10. Design and Usage Case Study

Scenario: Backlighting for Membrane Switch Panel
A designer is creating a user interface panel with several membrane switches that need to be backlit in blue for visibility in low-light conditions. The panel uses individual light pipes for each switch icon, routed from a central PCB.

Component Selection: The 65-11 series blue LED is chosen because its top-view emission efficiently couples into the base of the light pipes. The wide 120° viewing angle ensures even illumination across the icon area even if alignment is not perfect.

Circuit Design: The system power supply is 5V. For each LED, a current-limiting resistor is calculated. Using a typical V_F of 3.2V and a target I_F of 20mA, the resistor value is R = (5V - 3.2V) / 0.02A = 90 Ω. A standard 91 Ω resistor is selected. The power dissipation in the resistor is (1.8V)^2 / 91Ω ≈ 36 mW, well within a standard 1/8W resistor's rating.

PCB Layout: The LED footprints are placed precisely under the mounting holes for the light pipes.
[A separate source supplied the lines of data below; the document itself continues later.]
Calculated properties

formula, symmetry, system, method, result
delta-Cr, -, (100) surface, RPBE, RPBE-calculated oxygen adsorption energy ΔE_O* -1.83 eV; RPBE-calculated carbon adsorption energy ΔE_C* 0.99 eV; RPBE adsorption energy difference E_ads(C) − E_ads(O) 2.82 eV
V2Pt3, I4/mmm, (001) surface, RPBE, RPBE-calculated oxygen adsorption energy ΔE_O* 2.09 eV
Sc2Hf3N4, P-3m1, (10-13) surface, RPBE, RPBE-calculated oxygen adsorption energy ΔE_O* -3.32 eV; RPBE-calculated carbon adsorption energy ΔE_C* 1.02 eV; RPBE adsorption energy difference E_ads(C) − E_ads(O) 4.34 eV
ZrSb, P213, "(201) surface, slab: large", RPBE, RPBE-calculated oxygen adsorption energy ΔE_O* -2.27 eV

Polarity markings on the PCB silkscreen match the LED's anode/cathode indicator. Small thermal relief connections are used on the pad connected to the LED's cathode (thermal pad, if present) to aid soldering while providing some heat dissipation.

Result: The final product achieves uniform, bright blue backlighting for all switches with minimal power consumption and high reliability, validated by the component's specified reliability tests.